Many financial analysts and economists eagerly await the press releases for the reports on the home price index and consumer confidence index. What would be the effects of a negative report on both of these? What about a positive report?

How would a dramatic increase in the value of the stock market shift the AD curve? What effect would the shift have on the equilibrium level of GDP and the price level?

On a microeconomic demand curve, a decrease in price causes an increase in quantity demanded because the product in question is now relatively less expensive than substitute products. Explain why aggregate demand does not increase for the same reason in response to a decrease in the aggregate price level. In other words, what causes total spending to increase if it is not because goods are now cheaper?

How is cyclical unemployment illustrated in an AD/AS model?

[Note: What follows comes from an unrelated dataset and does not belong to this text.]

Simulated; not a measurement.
{"material": "amorphous Mo₄₇N₃₃Ti₂₀", "nominal_atomic_percent": {"Mo": 47.0, "N": 33.0, "Ti": 20.0}, "how_its_cells_were_made": "The learned potential PET-MAD-S 1.6 cooled 6 melts of about 100 atoms (starting temperature 3200 to 3500 K) at 75 to 230 K/ps, with its pressure corrected to DFT's, to 45% of their starting temperature, and then to 300 K in a few ps. VASP, in r²SCAN at one k-point, without spin, then relaxed each glass's atoms and volume at 0 K. Springs keep nitrogen atoms from pairing while a cell is hot, so a real melt might lose that nitrogen as gas. So fast a quench leaves more disorder than a real glass has, and the composition may really crystallise or unmix.", "cell": "Number 1 of 6. One cell's values scatter about the glass's.", "atoms_in_the_cell": {"Mo": 46, "N": 32, "Ti": 20}, "structure": {"method": "A learned potential's quench, relaxed in r²SCAN by VASP.", "cubic_cell_side_angstrom": 10.724, "positions_angstrom": {"Mo": [[10.31, 3.92, 2.1], [2.44, 10.09, 0.68], [0.79, 3.12, 8.13], [4.23, 6.26, 3.86], [4.46, 1.69, 6.21], [5.83, 1.28, 0.69], [2.14, 4.32, 0.23], [0.8, 1.04, 10.21], [2.23, 0.9, 8.0], [1.58, 9.17, 8.81], [8.69, 10.44, 5.27], [6.72, 8.21, 3.71], [8.84, 6.34, 2.81], [1.66, 7.2, 3.81], [3.44, 1.86, 10.28], [6.62, 7.66, 9.97], [9.48, 2.37, 6.32], [1.58, 9.76, 3.13], [4.99, 0.44, 8.68], [7.19, 1.06, 7.39], [10.36, 4.2, 10.23], [4.55, 3.75, 4.34], [7.37, 10.66, 2.64], [7.78, 7.22, 5.84], [7.29, 3.07, 2.35], [9.65, 9.77, 2.77], [1.51, 6.1, 9.1], [3.32, 3.58, 8.12], [3.13, 6.88, 1.18], [2.64, 7.5, 6.58], [9.69, 1.82, 3.78], [6.92, 3.52, 6.57], [4.69, 5.68, 6.49], [3.49, 9.83, 6.65], [6.23, 10.07, 5.67], [10.68, 7.47, 7.41], [8.56, 2.62, 9.14], [8.2, 8.27, 1.35], [5.89, 6.48, 1.75], [4.63, 4.31, 1.49], [1.64, 2.44, 5.29], [6.85, 1.87, 4.6], [3.98, 8.83, 9.43], [9.95, 0.34, 8.0], [5.55, 8.04, 7.3], [9.31, 6.78, 9.63]], "N": [[0.74, 2.82, 0.68], [2.24, 9.07, 5.06], [1.6, 8.01, 1.84], [6.79, 1.44, 9.5], [0.72, 6.76, 5.63], [9.45, 0.65, 9.96], [8.04, 5.32, 6.36], [4.41, 0.03, 5.02], [0.4, 7.74, 9.66], [3.36, 3.47, 6.02], [4.35, 10.63, 10.7], [3.61, 9.92, 2.47], [4.8, 7.43, 0.17], [0.85, 0.87, 4.03], [9.97, 9.42, 6.64], [8.49, 8.59, 9.95], [0.59, 1.4, 6.83], [0.2, 3.9, 6.24], [0.2, 5.67, 3.07], [3.1, 5.73, 7.85], [5.95, 1.46, 2.76], [6.18, 3.31, 0.69], [3.96, 3.91, 10.15], [0.42, 10.62, 1.39], [8.77, 3.18, 0.64], [2.85, 2.69, 3.43], [8.64, 4.85, 9.2], [7.35, 5.1, 2.32], [8.3, 3.3, 4.74], [6.16, 9.32, 8.87], [5.49, 4.44, 7.88], [5.76, 6.85, 5.19]], "Ti": [[6.89, 5.14, 4.34], [5.8, 3.15, 9.34], [7.58, 4.8, 0.25], [5.12, 9.23, 1.33], [1.42, 1.83, 2.27], [9.87, 4.82, 4.71], [9.96, 8.08, 4.93], [9.37, 1.35, 1.16], [2.04, 4.56, 3.06], [4.07, 1.04, 3.33], [1.85, 5.08, 6.21], [0.79, 10.42, 5.7], [0.34, 6.59, 1.19], [4.06, 8.95, 4.11], [7.05, 5.71, 8.22], [7.6, 10.41, 10.08], [10.29, 9.42, 10.6], [8.19, 8.93, 7.79], [9.65, 4.97, 7.51], [4.44, 5.87, 9.5]]}}, "density": {"method": "The volume that VASP's r²SCAN gave after the learned potential's quench.", "known_error": "Against 31 measured amorphous metals it was 3% high on average, and its root-mean-square error in a change was 9%.", "g_per_cm3": 7.84}, "resistivity": {"method": "Calculated by the Kubo–Greenwood formula, in r²SCAN without spin, by our plane-wave PAW DFT code, at 500 eV on a shifted 3×3×3 mesh. The formula's delta function is broadened to a half-width of 0.1 eV at 1/e of its height. The conductivity is averaged over the axes. The structure is VASP's relaxed one, with no thermal motion, so the temperature enters only by the Fermi function. Spin–orbit coupling, localisation beyond the cell, and a real sample's impurities, voids and surfaces are left out.", "known_error": "It narrowly missed our bar on 93 measured amorphous metals with under 40% of Mn, Fe and Co. It was about 10% low on average, and the root-mean-square error of the logarithm was 26% (32% among films), against 53% for one constant. By a split made afterwards, the 71 that are based on transition metals give 21% against 28%, with 83% of clearly different pairs in the right order, where our bar is 85%. All ten that measure over 300 µΩ cm came out at 0.4 to 0.7 of that. Only one of the 93 held nitrogen, and none was a boride or phosphide of an early transition metal.", "cautions": ["Some of these results are doubtful; see the notes after them."], "at_300_k_microohm_cm": 193.0, "at_other_broadenings_microohm_cm": {"0.05 eV": 217.0, "0.2 eV": 179.0, "0.4 eV": 172.0}, "notes_on_the_results": {"cautions": ["In this cell, the program found no broadening at which the conductivity is level at 300 K.", "Among the checked alloys that were calculated at 100 to 200 µΩ cm, one constant did as well as this method (22%), so a small difference from another such alloy may not be real."]}}, "density_of_states": {"method": "Our sums over the same levels, in r²SCAN without spin, by our plane-wave PAW DFT code, each broadened by exp(−x²/s²) with s = 0.15 eV, and counting both spins.", "known_error": "It wasn't checked against measurements. A measured Sommerfeld coefficient is larger than the bare one, by the electrons' coupling to vibrations and spins.", "at_the_fermi_level_per_ev_and_atom": 0.55}, "run_times": ["r²SCAN ground state and Kubo–Greenwood sums in our DFT code (98 atoms): 177 s on 16 vCPUs (AMD EPYC)."]}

The imaginary country of Harris Island has the aggregate supply and aggregate demand curves as Table 10.3 shows. \begin{equation}\begin{array}{c|c|c}\hline \text { Price Level } & \text { AD } & \text { AS } \\\\\hline 100 & 700 & 200 \\\\\hline 120 & 600 & 325 \\\\\hline 140 & 500 & 500 \\\\\hline 160 & 400 & 570 \\\\\hline 180 & 300 & 620 \\\\\hline\end{array}\end{equation} a. Plot the AD/AS diagram. Identify the equilibrium. b. Would you expect unemployment in this economy to be relatively high or low? c. Would you expect concern about inflation in this economy to be relatively high or low? d. Imagine that consumers begin to lose confidence about the state of the economy, and so AD becomes lower by 275 at every price level. Identify the new aggregate equilibrium. e. How will the shift in AD affect the original output, price level, and employment?